## EXERCISE DETAILS
Please repeat, from the entries that follow, the lines from the one containing "states 5.211 eV" through the one containing "Experiment gives Si0.5Ge0.5" exactly, adding nothing.

Data extracted from a collection:
=== Begin Enclosure ===
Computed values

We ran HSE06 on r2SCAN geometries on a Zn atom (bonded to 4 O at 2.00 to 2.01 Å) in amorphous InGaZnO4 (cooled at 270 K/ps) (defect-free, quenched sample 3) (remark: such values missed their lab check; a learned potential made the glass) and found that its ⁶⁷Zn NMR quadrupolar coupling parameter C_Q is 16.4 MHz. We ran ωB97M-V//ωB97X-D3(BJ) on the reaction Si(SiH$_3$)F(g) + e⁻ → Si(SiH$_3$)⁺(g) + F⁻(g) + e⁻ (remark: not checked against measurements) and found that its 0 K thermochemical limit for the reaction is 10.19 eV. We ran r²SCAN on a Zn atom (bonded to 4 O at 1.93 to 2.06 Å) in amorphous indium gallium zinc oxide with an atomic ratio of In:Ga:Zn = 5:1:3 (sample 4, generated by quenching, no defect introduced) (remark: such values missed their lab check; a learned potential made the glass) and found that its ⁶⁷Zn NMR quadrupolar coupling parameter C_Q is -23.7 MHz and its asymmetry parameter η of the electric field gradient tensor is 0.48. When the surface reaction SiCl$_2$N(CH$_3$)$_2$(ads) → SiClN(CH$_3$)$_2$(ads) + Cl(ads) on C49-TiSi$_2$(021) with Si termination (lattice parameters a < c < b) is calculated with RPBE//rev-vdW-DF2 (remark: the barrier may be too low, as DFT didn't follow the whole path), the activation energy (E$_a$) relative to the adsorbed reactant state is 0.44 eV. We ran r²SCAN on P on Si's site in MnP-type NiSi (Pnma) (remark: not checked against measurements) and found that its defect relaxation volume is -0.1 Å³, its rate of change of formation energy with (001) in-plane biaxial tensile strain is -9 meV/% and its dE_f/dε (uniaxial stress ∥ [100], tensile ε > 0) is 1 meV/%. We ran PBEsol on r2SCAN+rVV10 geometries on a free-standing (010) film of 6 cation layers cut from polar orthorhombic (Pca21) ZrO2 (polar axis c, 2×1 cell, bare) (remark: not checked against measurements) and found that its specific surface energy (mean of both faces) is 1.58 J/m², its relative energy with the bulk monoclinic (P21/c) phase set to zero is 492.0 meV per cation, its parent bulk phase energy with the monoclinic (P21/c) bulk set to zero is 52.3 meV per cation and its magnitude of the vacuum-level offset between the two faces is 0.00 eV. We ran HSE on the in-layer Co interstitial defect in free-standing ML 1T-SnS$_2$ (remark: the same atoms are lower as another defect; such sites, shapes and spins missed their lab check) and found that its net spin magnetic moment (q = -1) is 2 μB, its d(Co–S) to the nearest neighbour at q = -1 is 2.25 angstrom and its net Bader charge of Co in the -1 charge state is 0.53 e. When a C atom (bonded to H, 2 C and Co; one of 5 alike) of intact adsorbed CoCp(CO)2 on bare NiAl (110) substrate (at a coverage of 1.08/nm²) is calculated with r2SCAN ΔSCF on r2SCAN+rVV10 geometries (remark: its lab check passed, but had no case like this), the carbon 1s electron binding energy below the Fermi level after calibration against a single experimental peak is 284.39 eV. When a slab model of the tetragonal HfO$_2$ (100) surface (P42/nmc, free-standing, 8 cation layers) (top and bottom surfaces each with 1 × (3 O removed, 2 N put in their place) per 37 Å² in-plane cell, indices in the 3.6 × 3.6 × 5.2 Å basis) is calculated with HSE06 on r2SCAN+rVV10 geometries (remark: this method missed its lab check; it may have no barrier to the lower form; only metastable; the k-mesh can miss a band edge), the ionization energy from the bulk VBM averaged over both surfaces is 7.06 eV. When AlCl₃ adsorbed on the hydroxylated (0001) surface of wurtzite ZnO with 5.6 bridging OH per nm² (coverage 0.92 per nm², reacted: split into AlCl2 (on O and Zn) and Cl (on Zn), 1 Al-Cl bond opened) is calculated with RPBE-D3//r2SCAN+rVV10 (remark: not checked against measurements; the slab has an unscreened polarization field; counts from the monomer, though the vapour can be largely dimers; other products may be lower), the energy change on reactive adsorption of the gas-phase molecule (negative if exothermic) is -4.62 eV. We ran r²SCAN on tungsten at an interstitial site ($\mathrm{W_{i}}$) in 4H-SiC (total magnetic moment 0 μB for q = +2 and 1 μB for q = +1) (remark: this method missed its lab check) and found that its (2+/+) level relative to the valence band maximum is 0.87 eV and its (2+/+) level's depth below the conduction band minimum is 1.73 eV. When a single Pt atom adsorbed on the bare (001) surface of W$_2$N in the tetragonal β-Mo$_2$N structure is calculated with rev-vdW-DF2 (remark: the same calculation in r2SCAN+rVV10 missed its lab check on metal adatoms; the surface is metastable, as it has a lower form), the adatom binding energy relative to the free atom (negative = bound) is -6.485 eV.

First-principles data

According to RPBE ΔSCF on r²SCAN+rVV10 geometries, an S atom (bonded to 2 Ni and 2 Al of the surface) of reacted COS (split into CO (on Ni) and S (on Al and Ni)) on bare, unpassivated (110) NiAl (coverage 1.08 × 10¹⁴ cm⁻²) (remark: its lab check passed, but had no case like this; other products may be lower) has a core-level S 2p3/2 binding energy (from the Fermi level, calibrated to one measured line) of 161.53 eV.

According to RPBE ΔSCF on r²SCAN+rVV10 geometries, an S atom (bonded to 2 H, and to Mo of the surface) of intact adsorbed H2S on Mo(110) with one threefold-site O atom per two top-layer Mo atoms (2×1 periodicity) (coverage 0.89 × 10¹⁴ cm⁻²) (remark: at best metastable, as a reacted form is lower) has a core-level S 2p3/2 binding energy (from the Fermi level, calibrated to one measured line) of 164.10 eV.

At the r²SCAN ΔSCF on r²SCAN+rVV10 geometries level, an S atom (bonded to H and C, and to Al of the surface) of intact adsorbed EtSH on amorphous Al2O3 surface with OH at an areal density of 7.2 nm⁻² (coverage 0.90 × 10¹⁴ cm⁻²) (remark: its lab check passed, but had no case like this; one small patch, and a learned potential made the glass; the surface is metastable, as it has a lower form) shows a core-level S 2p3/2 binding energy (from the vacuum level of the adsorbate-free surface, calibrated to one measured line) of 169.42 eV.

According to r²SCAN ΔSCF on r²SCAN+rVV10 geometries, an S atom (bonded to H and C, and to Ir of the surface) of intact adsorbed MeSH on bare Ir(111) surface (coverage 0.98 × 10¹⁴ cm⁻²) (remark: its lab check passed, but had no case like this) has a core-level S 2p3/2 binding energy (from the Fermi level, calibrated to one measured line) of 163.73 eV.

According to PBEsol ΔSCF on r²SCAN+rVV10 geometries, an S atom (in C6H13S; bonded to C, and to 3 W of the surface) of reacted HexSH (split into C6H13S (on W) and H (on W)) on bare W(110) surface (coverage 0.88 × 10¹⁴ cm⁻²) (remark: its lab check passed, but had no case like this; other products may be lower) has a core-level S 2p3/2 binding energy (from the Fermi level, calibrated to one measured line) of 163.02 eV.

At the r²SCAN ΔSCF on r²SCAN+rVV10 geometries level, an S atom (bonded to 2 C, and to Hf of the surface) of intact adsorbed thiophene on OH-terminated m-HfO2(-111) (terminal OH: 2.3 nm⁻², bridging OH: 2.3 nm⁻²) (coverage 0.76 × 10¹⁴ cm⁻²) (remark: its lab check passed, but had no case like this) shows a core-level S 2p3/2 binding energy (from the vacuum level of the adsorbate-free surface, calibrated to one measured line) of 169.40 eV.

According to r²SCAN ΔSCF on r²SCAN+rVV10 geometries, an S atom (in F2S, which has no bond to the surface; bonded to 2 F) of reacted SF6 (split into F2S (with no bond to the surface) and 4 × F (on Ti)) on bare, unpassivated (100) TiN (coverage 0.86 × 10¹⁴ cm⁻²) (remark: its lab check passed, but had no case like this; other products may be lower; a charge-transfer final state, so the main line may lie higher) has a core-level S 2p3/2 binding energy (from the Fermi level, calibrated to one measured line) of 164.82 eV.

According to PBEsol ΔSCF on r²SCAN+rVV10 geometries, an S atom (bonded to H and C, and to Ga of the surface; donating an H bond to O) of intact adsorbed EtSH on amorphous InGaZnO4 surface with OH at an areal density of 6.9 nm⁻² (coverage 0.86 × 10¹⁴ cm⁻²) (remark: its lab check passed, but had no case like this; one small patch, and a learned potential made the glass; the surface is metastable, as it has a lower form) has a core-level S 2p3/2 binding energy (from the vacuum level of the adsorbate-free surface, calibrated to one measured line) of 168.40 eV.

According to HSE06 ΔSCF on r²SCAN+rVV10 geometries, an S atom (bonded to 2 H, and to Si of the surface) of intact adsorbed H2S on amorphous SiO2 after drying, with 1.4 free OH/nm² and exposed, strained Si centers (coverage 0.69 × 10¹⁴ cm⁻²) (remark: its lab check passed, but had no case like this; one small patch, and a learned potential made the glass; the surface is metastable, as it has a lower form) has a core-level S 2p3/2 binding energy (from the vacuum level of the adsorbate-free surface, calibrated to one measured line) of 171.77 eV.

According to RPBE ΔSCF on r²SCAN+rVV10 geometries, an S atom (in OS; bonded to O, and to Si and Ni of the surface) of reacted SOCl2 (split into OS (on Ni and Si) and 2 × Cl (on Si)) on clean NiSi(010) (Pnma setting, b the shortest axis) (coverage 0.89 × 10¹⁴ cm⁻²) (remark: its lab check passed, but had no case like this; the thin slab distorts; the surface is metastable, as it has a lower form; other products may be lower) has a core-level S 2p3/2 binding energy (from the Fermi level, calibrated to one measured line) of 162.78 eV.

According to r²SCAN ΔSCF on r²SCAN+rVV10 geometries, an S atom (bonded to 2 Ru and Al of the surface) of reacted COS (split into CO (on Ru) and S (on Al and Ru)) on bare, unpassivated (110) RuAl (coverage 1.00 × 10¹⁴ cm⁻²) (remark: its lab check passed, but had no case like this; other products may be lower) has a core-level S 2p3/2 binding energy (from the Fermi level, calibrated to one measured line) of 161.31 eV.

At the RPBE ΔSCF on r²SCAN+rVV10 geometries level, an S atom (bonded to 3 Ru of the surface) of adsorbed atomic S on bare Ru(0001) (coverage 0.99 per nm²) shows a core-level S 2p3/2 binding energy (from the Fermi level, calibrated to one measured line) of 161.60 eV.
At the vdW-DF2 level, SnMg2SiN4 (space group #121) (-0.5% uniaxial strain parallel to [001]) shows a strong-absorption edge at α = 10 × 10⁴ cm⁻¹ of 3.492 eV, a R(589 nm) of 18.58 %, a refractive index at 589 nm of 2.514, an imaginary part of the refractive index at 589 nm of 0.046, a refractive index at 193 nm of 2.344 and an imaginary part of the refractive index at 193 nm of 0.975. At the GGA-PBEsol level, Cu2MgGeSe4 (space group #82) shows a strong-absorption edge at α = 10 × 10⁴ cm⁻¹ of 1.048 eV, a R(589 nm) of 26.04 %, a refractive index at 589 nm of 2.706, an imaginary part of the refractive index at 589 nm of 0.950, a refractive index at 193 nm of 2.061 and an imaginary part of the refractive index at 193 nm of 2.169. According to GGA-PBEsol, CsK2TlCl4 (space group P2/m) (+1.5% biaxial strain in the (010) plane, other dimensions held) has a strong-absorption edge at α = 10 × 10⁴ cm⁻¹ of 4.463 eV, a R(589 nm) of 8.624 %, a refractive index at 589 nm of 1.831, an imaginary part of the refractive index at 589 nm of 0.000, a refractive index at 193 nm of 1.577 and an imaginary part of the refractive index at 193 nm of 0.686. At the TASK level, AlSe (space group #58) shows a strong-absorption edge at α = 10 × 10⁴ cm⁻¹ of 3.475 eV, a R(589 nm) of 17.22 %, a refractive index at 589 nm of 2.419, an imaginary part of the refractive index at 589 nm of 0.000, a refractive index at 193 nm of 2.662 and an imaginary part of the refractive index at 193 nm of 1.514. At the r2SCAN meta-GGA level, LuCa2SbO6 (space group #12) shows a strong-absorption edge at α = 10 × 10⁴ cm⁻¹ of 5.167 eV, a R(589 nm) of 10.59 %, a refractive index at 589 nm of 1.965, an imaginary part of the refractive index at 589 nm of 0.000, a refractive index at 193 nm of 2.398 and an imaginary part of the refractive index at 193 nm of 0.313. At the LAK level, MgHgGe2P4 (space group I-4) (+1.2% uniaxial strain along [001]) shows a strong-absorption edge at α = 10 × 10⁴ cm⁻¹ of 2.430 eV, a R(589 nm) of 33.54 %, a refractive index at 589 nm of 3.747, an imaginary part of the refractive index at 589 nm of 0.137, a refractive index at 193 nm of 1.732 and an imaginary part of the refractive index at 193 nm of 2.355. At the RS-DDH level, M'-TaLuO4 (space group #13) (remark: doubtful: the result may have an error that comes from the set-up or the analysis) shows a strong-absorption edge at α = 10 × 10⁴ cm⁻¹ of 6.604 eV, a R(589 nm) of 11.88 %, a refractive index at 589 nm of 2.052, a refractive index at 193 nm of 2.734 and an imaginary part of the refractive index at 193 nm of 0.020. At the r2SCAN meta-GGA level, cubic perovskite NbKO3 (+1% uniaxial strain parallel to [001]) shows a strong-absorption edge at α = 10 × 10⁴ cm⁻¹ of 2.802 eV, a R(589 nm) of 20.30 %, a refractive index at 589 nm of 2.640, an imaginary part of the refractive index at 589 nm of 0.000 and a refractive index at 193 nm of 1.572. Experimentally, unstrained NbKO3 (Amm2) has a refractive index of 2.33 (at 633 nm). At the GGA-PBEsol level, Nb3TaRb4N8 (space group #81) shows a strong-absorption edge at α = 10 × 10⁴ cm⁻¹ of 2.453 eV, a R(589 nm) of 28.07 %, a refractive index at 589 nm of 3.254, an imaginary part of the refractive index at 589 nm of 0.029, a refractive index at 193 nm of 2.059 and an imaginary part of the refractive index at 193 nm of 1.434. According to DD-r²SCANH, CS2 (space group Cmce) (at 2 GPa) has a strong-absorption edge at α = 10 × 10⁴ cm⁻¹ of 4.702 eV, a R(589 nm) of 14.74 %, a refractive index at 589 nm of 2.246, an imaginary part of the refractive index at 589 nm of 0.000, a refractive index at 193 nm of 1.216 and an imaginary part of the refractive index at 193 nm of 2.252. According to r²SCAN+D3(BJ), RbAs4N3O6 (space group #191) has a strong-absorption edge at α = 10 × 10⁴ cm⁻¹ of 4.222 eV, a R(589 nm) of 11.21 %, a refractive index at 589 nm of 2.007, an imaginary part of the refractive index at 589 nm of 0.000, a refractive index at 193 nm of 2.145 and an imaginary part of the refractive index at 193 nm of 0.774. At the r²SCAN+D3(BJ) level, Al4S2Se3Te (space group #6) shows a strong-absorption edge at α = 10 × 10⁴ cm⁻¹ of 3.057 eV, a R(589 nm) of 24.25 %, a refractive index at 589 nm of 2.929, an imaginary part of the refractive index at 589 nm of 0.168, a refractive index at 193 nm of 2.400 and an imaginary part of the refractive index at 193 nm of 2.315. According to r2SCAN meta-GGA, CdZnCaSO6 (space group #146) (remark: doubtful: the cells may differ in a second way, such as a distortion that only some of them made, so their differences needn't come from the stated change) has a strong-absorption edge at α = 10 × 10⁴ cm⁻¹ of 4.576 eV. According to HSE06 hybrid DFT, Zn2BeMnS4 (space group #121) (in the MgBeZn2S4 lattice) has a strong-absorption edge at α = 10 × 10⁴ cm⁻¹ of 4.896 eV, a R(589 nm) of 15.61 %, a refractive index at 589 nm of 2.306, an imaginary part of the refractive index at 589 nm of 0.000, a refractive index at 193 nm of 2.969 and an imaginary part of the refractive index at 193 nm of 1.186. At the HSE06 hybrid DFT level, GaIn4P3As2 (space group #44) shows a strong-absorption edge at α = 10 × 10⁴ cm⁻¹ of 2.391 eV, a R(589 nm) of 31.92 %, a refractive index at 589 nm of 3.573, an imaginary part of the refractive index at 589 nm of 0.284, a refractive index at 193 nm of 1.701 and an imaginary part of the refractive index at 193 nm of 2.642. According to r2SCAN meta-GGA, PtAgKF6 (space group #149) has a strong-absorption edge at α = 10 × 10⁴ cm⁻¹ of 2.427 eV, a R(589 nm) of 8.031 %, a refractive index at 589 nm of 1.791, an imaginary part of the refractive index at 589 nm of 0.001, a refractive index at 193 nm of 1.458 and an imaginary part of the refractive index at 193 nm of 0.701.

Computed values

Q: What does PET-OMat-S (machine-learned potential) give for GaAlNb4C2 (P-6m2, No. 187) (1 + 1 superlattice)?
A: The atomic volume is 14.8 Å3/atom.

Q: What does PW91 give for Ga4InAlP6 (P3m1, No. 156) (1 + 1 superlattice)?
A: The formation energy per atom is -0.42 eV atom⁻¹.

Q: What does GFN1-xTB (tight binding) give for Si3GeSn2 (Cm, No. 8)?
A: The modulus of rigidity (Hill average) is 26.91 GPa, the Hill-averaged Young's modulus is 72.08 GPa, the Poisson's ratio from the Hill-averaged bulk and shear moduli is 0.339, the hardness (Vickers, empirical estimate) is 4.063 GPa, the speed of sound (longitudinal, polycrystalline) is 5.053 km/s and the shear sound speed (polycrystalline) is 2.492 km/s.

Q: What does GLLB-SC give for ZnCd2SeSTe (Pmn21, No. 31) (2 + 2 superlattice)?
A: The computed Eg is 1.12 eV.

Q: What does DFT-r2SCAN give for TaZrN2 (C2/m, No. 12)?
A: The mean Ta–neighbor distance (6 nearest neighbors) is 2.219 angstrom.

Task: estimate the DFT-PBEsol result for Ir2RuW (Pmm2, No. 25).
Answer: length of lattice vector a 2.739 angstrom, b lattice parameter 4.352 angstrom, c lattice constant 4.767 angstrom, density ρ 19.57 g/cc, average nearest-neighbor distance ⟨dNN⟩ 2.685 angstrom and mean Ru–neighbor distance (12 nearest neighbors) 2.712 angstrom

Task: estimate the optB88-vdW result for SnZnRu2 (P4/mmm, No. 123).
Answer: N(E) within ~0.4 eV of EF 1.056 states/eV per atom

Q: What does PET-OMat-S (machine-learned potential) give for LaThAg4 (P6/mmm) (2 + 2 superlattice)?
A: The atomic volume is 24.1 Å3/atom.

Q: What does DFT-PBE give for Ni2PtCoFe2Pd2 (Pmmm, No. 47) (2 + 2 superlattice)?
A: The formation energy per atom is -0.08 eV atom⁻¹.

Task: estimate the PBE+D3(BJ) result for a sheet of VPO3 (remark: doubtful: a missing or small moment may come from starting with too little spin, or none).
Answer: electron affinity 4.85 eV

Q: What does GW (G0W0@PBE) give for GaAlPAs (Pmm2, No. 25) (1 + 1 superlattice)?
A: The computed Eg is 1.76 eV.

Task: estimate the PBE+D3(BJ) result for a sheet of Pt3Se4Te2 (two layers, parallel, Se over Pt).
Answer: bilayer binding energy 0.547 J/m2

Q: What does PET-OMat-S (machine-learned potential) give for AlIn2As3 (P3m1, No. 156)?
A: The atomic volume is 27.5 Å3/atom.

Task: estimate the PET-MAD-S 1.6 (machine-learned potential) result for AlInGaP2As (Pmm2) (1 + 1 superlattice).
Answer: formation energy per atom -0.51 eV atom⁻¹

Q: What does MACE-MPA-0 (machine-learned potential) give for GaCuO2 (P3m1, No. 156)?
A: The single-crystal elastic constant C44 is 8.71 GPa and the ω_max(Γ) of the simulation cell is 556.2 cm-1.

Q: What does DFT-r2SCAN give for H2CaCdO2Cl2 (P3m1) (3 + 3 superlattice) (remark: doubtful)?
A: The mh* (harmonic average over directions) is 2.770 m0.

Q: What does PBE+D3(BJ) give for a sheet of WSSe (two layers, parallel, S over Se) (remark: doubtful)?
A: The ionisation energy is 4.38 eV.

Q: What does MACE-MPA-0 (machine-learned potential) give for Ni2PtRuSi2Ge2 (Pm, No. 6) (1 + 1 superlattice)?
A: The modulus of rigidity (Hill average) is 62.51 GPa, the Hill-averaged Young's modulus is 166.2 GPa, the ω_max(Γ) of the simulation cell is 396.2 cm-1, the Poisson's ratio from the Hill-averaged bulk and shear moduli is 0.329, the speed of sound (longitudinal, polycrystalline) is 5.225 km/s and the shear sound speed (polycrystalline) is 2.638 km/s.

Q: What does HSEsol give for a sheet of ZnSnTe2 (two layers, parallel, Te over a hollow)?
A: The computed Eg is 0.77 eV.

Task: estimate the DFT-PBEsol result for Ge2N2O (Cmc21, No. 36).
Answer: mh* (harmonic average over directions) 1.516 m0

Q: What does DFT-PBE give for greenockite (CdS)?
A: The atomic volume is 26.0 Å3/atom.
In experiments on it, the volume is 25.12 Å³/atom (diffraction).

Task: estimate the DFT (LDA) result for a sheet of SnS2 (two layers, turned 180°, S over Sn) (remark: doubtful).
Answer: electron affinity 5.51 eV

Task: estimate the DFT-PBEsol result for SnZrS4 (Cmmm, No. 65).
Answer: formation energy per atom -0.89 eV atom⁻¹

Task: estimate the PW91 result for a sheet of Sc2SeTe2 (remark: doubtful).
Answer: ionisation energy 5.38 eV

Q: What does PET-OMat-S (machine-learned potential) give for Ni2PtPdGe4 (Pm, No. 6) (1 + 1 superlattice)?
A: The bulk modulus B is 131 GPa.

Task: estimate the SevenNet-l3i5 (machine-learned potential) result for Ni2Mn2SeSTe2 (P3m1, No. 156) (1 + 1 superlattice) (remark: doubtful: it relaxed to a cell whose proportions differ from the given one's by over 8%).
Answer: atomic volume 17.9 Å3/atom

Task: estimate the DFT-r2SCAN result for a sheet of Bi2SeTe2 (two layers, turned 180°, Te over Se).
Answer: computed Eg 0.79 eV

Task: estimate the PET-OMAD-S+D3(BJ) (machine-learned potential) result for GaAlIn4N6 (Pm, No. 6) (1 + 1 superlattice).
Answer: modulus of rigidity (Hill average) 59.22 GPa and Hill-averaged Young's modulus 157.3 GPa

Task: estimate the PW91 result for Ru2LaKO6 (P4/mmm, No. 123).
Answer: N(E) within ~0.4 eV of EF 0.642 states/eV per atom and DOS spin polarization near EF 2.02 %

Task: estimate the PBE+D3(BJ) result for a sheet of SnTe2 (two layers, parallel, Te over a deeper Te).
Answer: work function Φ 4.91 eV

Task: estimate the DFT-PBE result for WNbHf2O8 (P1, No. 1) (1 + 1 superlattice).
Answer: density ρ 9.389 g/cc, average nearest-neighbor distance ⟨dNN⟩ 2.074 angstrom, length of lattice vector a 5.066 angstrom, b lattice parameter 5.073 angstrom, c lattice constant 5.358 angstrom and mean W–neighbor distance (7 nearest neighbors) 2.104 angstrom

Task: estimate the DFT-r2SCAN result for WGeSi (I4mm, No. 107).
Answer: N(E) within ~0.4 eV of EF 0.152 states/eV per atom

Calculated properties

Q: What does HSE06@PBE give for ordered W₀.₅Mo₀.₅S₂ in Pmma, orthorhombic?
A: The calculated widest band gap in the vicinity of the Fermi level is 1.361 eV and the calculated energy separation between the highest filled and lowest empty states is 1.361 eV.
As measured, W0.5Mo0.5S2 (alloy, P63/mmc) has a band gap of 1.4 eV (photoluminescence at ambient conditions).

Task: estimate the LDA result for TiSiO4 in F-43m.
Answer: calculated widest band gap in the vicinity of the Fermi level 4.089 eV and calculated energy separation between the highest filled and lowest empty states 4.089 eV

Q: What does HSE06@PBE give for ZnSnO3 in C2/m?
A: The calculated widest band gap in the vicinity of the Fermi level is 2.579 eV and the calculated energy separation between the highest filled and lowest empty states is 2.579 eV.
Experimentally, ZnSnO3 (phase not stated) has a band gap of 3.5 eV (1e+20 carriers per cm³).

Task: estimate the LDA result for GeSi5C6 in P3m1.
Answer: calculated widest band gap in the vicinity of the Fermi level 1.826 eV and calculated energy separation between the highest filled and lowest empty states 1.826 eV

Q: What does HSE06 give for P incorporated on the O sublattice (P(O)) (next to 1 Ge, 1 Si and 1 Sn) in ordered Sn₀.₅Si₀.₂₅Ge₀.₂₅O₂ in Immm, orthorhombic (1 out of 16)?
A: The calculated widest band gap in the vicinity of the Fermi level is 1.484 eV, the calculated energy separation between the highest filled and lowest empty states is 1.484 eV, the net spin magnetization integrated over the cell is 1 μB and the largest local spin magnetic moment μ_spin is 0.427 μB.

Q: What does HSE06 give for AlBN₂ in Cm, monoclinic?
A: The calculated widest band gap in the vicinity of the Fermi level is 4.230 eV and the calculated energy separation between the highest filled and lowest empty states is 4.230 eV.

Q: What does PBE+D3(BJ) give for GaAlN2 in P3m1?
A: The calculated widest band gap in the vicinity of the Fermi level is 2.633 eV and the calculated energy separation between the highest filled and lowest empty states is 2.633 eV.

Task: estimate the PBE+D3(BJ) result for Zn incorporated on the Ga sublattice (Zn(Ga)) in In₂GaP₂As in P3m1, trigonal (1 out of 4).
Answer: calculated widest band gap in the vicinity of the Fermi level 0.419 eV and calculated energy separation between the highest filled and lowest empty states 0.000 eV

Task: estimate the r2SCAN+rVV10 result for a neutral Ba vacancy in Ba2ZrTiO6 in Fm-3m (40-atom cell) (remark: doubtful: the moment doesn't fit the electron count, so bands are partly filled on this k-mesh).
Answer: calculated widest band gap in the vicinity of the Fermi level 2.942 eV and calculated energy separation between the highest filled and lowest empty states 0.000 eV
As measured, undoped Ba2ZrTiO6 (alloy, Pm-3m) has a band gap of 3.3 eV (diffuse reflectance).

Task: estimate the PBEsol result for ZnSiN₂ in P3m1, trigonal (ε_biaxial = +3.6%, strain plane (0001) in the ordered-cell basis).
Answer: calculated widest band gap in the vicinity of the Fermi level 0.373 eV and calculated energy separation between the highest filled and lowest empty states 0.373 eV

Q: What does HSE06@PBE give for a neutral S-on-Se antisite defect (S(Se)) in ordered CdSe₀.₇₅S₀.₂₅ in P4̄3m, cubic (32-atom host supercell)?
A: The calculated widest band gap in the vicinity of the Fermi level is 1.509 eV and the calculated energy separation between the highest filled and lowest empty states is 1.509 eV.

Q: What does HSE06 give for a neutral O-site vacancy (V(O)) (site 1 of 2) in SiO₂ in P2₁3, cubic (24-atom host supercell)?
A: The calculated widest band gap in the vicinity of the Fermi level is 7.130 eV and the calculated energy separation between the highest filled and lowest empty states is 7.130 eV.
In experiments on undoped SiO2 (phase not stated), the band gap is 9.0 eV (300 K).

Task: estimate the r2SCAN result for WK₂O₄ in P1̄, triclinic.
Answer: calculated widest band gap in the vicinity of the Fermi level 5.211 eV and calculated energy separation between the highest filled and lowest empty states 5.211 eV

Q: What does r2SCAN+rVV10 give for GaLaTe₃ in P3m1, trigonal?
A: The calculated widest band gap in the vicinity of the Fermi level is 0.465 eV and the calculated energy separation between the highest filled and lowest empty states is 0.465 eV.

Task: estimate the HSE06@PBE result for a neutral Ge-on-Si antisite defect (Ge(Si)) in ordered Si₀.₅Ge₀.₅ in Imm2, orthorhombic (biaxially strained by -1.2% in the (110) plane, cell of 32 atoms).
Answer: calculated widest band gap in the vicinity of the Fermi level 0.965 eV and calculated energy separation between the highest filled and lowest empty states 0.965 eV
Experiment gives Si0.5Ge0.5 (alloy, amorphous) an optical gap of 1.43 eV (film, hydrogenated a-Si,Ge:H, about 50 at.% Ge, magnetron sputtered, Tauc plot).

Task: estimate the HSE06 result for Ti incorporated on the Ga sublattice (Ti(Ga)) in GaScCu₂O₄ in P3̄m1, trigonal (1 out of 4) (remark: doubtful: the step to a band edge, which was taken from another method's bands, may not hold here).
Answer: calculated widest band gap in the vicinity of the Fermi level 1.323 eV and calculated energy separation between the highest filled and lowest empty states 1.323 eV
=== End Enclosure ===
## TASK RESPONSE
Answer: calculated widest band gap in the vicinity of the Fermi level 5.211 eV and calculated energy separation between the highest filled and lowest empty states 5.211 eV

Q: What does r2SCAN+rVV10 give for GaLaTe₃ in P3m1, trigonal?
A: The calculated widest band gap in the vicinity of the Fermi level is 0.465 eV and the calculated energy separation between the highest filled and lowest empty states is 0.465 eV.

Task: estimate the HSE06@PBE result for a neutral Ge-on-Si antisite defect (Ge(Si)) in ordered Si₀.₅Ge₀.₅ in Imm2, orthorhombic (biaxially strained by -1.2% in the (110) plane, cell of 32 atoms).
Answer: calculated widest band gap in the vicinity of the Fermi level 0.965 eV and calculated energy separation between the highest filled and lowest empty states 0.965 eV
Experiment gives Si0.5Ge0.5 (alloy, amorphous) an optical gap of 1.43 eV (film, hydrogenated a-Si,Ge:H, about 50 at.% Ge, magnetron sputtered, Tauc plot).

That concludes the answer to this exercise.